Nandita Dutta’s F-rated brings together diverse stories of eleven women filmmakers in India: Aparna Sen, Mira Nair, Farah Khan, Meghna Gulzar, Nandita Das, Shonali Bose, Tanuja Chandra, Anjali Menon, Reema Kagti, Kiran Rao and Alankrita Srivastava. A celebration of their womanhood as much as their work – this is a must-read.

Why did you choose these specific 11 women?

One, they represent a cross section of women filmmakers out there: from indie cinema to mainstream Bollywood, from the ones who were making films in the 80s to the ones who have started now. Two, these are the directors whose works I personally admire, even fangirl over. Three, these are the women you just cannot ignore.

Do you think sexism in film industry is in anyway different from sexism in other industries?

 At its core, sexism is the same. But the way it manifests varies from profession to profession. In F-Rated, I have highlighted the ways in which it sexism becomes evident in the film industry: from what kinds of stories get funded to how your crew treats you on the set.


What social issues can we expect to read about in the book?

 Social issues ... I am not sure! The minute you say social issues, the book becomes to sound boring, which it is anything but. What you can expect to read about is how gender, consciously or unconsciously, determines these filmmakers’ life and artistic choices. You will get to know them intimately as women.


F Rated Nandita Dutta

How far do you think we have come and how far do you think we are yet to go in making the industry gender-unbiased?

 If the number of women filmmakers is anything to go by, then we haven’t come very far sadly. We still have a long way to go in ensuring that the film industry becomes a friendly and welcoming place for women.


Share a sassy anecdote from the book

When Shonali Bose’s son was six weeks old, she directed a film as an assignment at film school. Just when they were about to roll the camera, her son demanded to be fed. Positioned between an assistant director and a technical director, who were both men, she bared her breast and put him on to suckle.



Share a sexist episode from the book

 When Kiran Rao was shooting Dhobi Ghat, her cinematographer refused to take a shot that she really wanted him to take. She kept saying that the shot won’t be used if it didn’t come out well, but he refused to follow her instructions point blank. Obviously, she replaced him.


Shonali Bose

Who surprised you with her story the most and why?

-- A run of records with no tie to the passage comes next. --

Calculated properties

ScHf4N5 (R-3m), neutral N vacancy (site 2 of 3), 30-atom supercell, referenced to the pure elements / DFT-HSE06 (remark: doubtful: it includes the strain energy of another functional's geometry) / defect formation energy: 3.38 eV
Sr2TlInI6 (R3), neutral Sr vacancy (site 1 of 2), 30-atom supercell, referenced to the pure elements / DFT-PBEsol / defect formation energy: 4.36 eV
Ba2CuGa7 (P4mm), neutral Ba vacancy (next to 4 Cu and 12 Ga), 30-atom supercell, referenced to the pure elements / DFT-HSE06 (remark: doubtful: it includes the strain energy of another functional's geometry) / defect formation energy: 3.48 eV
Mo2V2S3Te5 (P3m1), neutral Mo vacancy (site 1 of 2), 36-atom supercell, referenced to the pure elements / r2SCAN+rVV10 (remark: doubtful: it includes the strain energy of another functional's geometry) / defect formation energy: 3.72 eV
ScPd7As2 (I4/mmm), neutral As vacancy, 30-atom supercell, referenced to the pure elements / DFT-PBEsol / defect formation energy: 2.00 eV
Ti5Ge3 (Fmmm), neutral Ge vacancy (10-fold site), 32-atom cell, Ti-rich / r2SCAN+D3(BJ)-ATM / defect formation energy: 3.00 eV
Co3Sn4 (R-3m), neutral Co vacancy (next to 1 Co and 7 Sn), 28-atom cell, Sn-rich / PET-OMat-S (machine-learned potential) / defect formation energy: 0.46 eV
MgV2ZrO6 (R3), neutral O vacancy (site 2 of 2), 40-atom supercell, referenced to the pure elements / DFT-r2SCAN / defect formation energy: 6.02 eV
AgSn2TeSe3 (R-3m), neutral antisite Te on the Sn sublattice (next to 6 Se), 28-atom supercell, referenced to the pure elements / PET-OMat-S (machine-learned potential) / defect formation energy: 1.10 eV
Y2Pt8P (Cm), neutral O interstitial, 33-atom cell, from the pure elements / DFT-r2SCAN / defect formation energy: -1.62 eV
Sc3Ni8In (R3m), neutral Ni vacancy (site 1 of 4), 36-atom supercell, referenced to the pure elements / DFT-r2SCAN / defect formation energy: 1.52 eV
BaAu3Si (I4mm), neutral Au vacancy (9-fold site), 25-atom supercell, referenced to the pure elements / DFT-PBEsol / defect formation energy: 0.91 eV
Mg4YCu2 (R-3m), neutral Y vacancy, 28-atom supercell, referenced to the pure elements / DFT-PBEsol (remark: doubtful) / defect formation energy: 1.63 eV
Co2NiCu (P3m1), neutral antisite Ni on the Cu sublattice, 36-atom supercell, referenced to the pure elements / DFT-PBEsol / defect formation energy: -0.09 eV
Ge2Sb4STe7 (Pm), neutral Ge interstitial, 28-atom cell, from the pure elements / r2SCAN+rVV10 / defect formation energy: 1.81 eV
Zr6NbC7 (R-3m), neutral C vacancy (site 4 of 4), 42-atom cell, from the pure elements / MACE-MPA-0 (machine-learned potential) / defect formation energy: 0.83 eV
CaCu11Si (P-1), neutral antisite Si on the Cu sublattice (next to 8 Cu and 2 Si), 26-atom supercell, referenced to the pure elements / DFT (LDA) (remark: doubtful: it includes the strain energy of another functional's geometry) / defect formation energy: -0.04 eV
Rh5Pt2 (I4/mmm), neutral Rh vacancy (site 3 of 3), supercell of 35 atoms, under rhodium-rich conditions / DFT-PBEsol / defect formation energy: 2.13 eV
Cd4SSe2Te (R3m), neutral antisite S on the Se sublattice (site 1 of 2), 32-atom supercell, referenced to the pure elements / SevenNet-0 (machine-learned potential) / defect formation energy: 0.03 eV
BaCuSn (P63/mmc), neutral Sn vacancy, 24-atom supercell, referenced to the pure elements / DFT-PBEsol / defect formation energy: 1.93 eV
Ta3Pd7Au2 (I4/mmm), neutral antisite Au on the Pd sublattice (next to 2 Au, 6 Pd and 4 Ta), 24-atom supercell, referenced to the pure elements / DFT-HSE06 (remark: doubtful: it includes the strain energy of another functional's geometry) / defect formation energy: 1.01 eV
ordered CoGe0.375Si0.625 (R3), neutral B interstitial, 64-atom supercell, referenced to the pure elements / MACE-MPA-0 (machine-learned potential) / defect formation energy: 2.33 eV
Sn3Ge3STe5 (P1), neutral Sn vacancy (next to 6 Te), 24-atom supercell, referenced to the pure elements / DFT-PBEsol / defect formation energy: 0.72 eV
Sc2Pt8As (P4/mmm), neutral Sc vacancy, 33-atom supercell, referenced to the pure elements / DFT-r2SCAN / defect formation energy: 5.87 eV
Ga6NP5 (C222), neutral P vacancy (site 2 of 3), 24-atom cell, from the pure elements / DFT-HSE06 (remark: doubtful: it includes the strain energy of another functional's geometry) / defect formation energy: 3.24 eV
Li2In2SiS6 (Cc), neutral S vacancy (site 6 of 6), 44-atom cell, from the pure elements / DFT-HSE06 / defect formation energy: 2.41 eV
Ba4ScBi3O12 (Im-3m), neutral antisite Sc on the Bi sublattice, 40-atom supercell, referenced to the pure elements / MACE-MPA-0 (machine-learned potential) / defect formation energy: -5.77 eV
Chevrel-phase YMo6S8, neutral antisite Y on the Mo sublattice, 30-atom supercell, referenced to the pure elements / DFT-r2SCAN / defect formation energy: -0.43 eV
Mg2Rh5NiB2 (P4/mbm), neutral Ni vacancy, 40-atom supercell, referenced to the pure elements / DFT-PBEsol / defect formation energy: 1.16 eV
In4GaPSb4 (Cm), neutral Sb vacancy (site 4 of 4), 30-atom cell, from the pure elements / r2SCAN+SOC (remark: doubtful: it includes the strain energy of another functional's geometry) / defect formation energy: 2.83 eV
BaCa3Pd (Pm-3m), neutral B interstitial, 40-atom cell, from the pure elements / r2SCAN+SOC (remark: doubtful: it includes the strain energy of another functional's geometry) / defect formation energy: 1.46 eV
ordered Zr0.5Ti0.5N (I41/amd), neutral antisite Ti on the Zr sublattice, 32-atom supercell, referenced to the pure elements / DFT-PBEsol / defect formation energy: 0.03 eV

 Shonali Bose. For the kinds of unimaginable things she has had to go through in her life, and the sheer strength and grace she has done it with.

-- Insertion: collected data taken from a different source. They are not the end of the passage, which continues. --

In5AlPSb5 (space group P1), substitutional Cd impurity at the In site (CdIn) (site 2 of 5), 1 in every 20 substituted / PET-OMAD-S+D3(BJ) (machine-learned potential) / substitution energy 0.33 eV
Ir5Co (space group P-62m), (10-10) surface, 8.1 Å film / r²SCAN (remark: not the ground state) / total magnetic moment per atom 0.41 μ_B/atom
AlB2-type yttrium diboride, substitutional Pt impurity at the Y site (PtY), 1 in every 18 substituted / r²SCAN / mean density of states in a window of roughly ±0.4 eV centred on EF 0.280 states/eV per atom
Ca3InGa (space group Cmcm) / r²SCAN / mean density of states in a window of roughly ±0.2 eV centred on EF 0.462 states/eV per atom
GdPt2Si2(100) surface (space group P4/nmm), 6.3-Å-thick slab / PBEsol / mean density of states in a window of roughly ±0.2 eV centred on EF 0.787 states/eV per atom / spin polarization ratio near the Fermi energy -5.37 % / largest on-site spin moment 6.987 μB
Sn3Ge7Si6 (space group Cm), neutral vacant Sn site (VSn) (site 2 of 3), supercell size: 32 atoms / r²SCAN / mean density of states in a window of roughly ±0.4 eV centred on EF 0.161 states/eV per atom
BaSr2Cu (space group R3m), substitutional Na impurity at the Sr site (NaSr) (site 1 of 2), 1 in every 14 substituted / HSEsol / mean density of states in a window of roughly ±0.4 eV centred on EF 0.838 states/eV per atom
Sr6Te3S2Se (space group C2) / BEEF-vdW (remark: doubtful: it includes the strain energy of another functional's geometry) / formation energy referenced to the C2/m phases of Sr6S5Se and Sr6Te5Se 36.70 meV/atom
YS2 (yttrium disulfide) (space group P-1) / HSE06 / volume 22.8 Å³ per atom
VRh3Ga2 (space group P4/mmm), substitutional In impurity at the Ga site (In_Ga), 1 in every 8 substituted / r²SCAN / unit-cell edge length a 2.866 Å / unit cell dimension c 10.05 Å / average bond length at the dopant site (12 nearest neighbors) 2.745 Å / ΔV_atom/V_atom 1.958 %
YCoSi(100) surface (space group P4/nmm), 7.8-Å-thick slab / r²SCAN / E_vac − EF 3.37 eV
SrAl4O7 (space group C2/c), Ni substituting for Al (site 1 of 2), 1 in 8 / PBEsol+DMFT / highest long-lived on-site d-electron moment in the paramagnetic (PM) phase 2.685 μB / largest instantaneous d-electron local moment 2.732 μB
Co3Al (space group P-6m2) / r²SCAN / calculated band-gap energy 0.00 eV
SrCa3FePtO8 (space group Amm2) / r²SCAN / theoretical density 5.469 g/cm3 / ⟨dNN⟩ 2.037 Å / unit-cell edge length a 5.474 Å / b-axis lattice constant 5.420 Å / unit cell dimension c 12.01 Å / Sr–neighbour distance averaged over the 9 closest atoms 2.649 Å
Hf3GeCN (space group P-3m1), As substituting for Ge, 1 in 6 / r²SCAN / mean density of states in a window of roughly ±0.4 eV centred on EF 0.329 states/eV per atom
SrIr2B2 (space group Fddd), substitutional Al impurity at the B site (AlB), 1 in every 12 substituted / optB88-vdW / mean density of states in a window of roughly ±0.4 eV centred on EF 0.203 states/eV per atom
BaInP (space group P4/nmm) / PBEsol / unit-cell edge length a 4.507 Å / unit cell dimension c 9.352 Å / theoretical density 4.949 g/cm3 / ⟨dNN⟩ 2.706 Å / Ba–neighbour distance averaged over the 5 closest atoms 3.193 Å
Ag2HgGeSSe3 (space group Cm) / PET-MAD-S 1.6+D3(BJ) (machine-learned potential) / lowest zone-centre optic mode frequency (negative when imaginary) 20.55 1/cm
LaIrAuGa2(100) surface (space group P4/nmm), 6.4-Å-thick slab / v2-sregTM / E_vac − EF 3.96 eV
Hf5S6Se4 (space group C2/m), substitutional I impurity at the Se site (ISe) (site 1 of 2), 1 in every 12 substituted / PBEsol (remark: doubtful: it includes the strain energy of another functional's geometry) / substitution energy 0.17 eV
Ga2SeS (space group P2/m), two-dimensional crystal, 1 monolayer / LDA / cleaving energy 0.16 J m-2
Ag2Te2Se(100) surface (space group C2/m), 10.4-Å-thick slab / mBEEF / mean density of states in a window of roughly ±0.2 eV centred on EF 0.398 states/eV per atom
Y4Sb3 (space group I-43d), In substituting for Sb, 1 in 12 / PBEsol / mean density of states in a window of roughly ±0.4 eV centred on EF 0.845 states/eV per atom
Ir2PtCuAl8 (space group P422), neutral vacant Ir site (VIr) (next to 8 Al and 2 Cu), 24-atom supercell, referenced to the pure elements / LDA (remark: doubtful: it includes the strain energy of another functional's geometry) / defect formation energy 2.84 eV
Ti10Ga6N (space group P-31m), substitutional Al impurity at the Ga site (AlGa), with 16.7% aluminum / WC / mean density of states in a window of roughly ±0.4 eV centred on EF 0.955 states/eV per atom
double perovskite La2ZnRhO6(010) surface, 5.7-Å-thick slab / HSE06 (remark: doubtful: this k-mesh is coarse for a metal) / CBM depth below vacuum 4.36 eV
Li2MnF5 (space group C2/c), neutral Li interstitial, 32-atom cell / r²SCAN / calculated HOMO-LUMO gap 0.213 eV
Ru4Al3B2 (space group P4/mmm), neutral vacant Al site (VAl) (next to 8 Ru), supercell size: 36 atoms / LDA / mean density of states in a window of roughly ±0.4 eV centred on EF 0.438 states/eV per atom
CaYSe2 (space group R-3m), substitutional Cl impurity at the Se site (ClSe), 1 in every 14 substituted / AM05 (remark: doubtful: it includes the strain energy of another functional's geometry) / substitution energy 1.06 eV
monazite-type strontium selenate(001) surface, 6.9-Å-thick slab / MACE-MPA-0 (machine-learned potential) / surface energy σ 0.38 J m-2
imiterite (Ag2HgS2) (space group P21/c), (100) surface, 11.6 Å film / HSE06 / surface energy σ 0.35 J m-2
rhombohedral bismuth selenide, substitutional Sc impurity at the Bi site (ScBi), with 12.5% scandium / r2SCAN+rVV10 / unit-cell edge length a 4.116 Å / unit cell dimension c 29.14 Å / average bond length at the dopant site (6 nearest neighbors) 2.760 Å / ΔV_atom/V_atom -1.768 %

Some women hate the added prefix when being defined professionally. What do you think about “Female Authors, Female Actors, Female Filmmaker” etc?

 I would say it entirely depends on the context. If a woman is part of a panel discussing how to option the film rights for a book at a literature festival and is introduced as a female author, that is downright offensive. However, it’s different when a woman is invited to talk about, say, why do so few women of colour get published and is referred to as a female author. You see the difference? Unfortunately, most people don’t get this nuance.

 Despite individual perspectives, what unifies the female gaze?

 Empathy for characters - both female and male - and acknowledging them as complex beings.


 What do you hope for the readers to learn from these women’s stories?

 I would like the reader to reflect upon what it takes to be a woman and an artist. I do not expect them to learn, but unlearn the ways of seeing and believing that assume the male position as default.


If you had a chance to write an autobiography of one of these women, who would it be and why?

 Interesting! It would have to be either Aparna Sen or Mira Nair. Both of them have led incredibly rich and eventful lives, and have made beautiful and brave films. They are both badass, charismatic, outspoken, political women.


How would you define a Badass woman?

 Someone who does not get weighed down by society’s expectations, does not care about pleasing people, and does her own thing.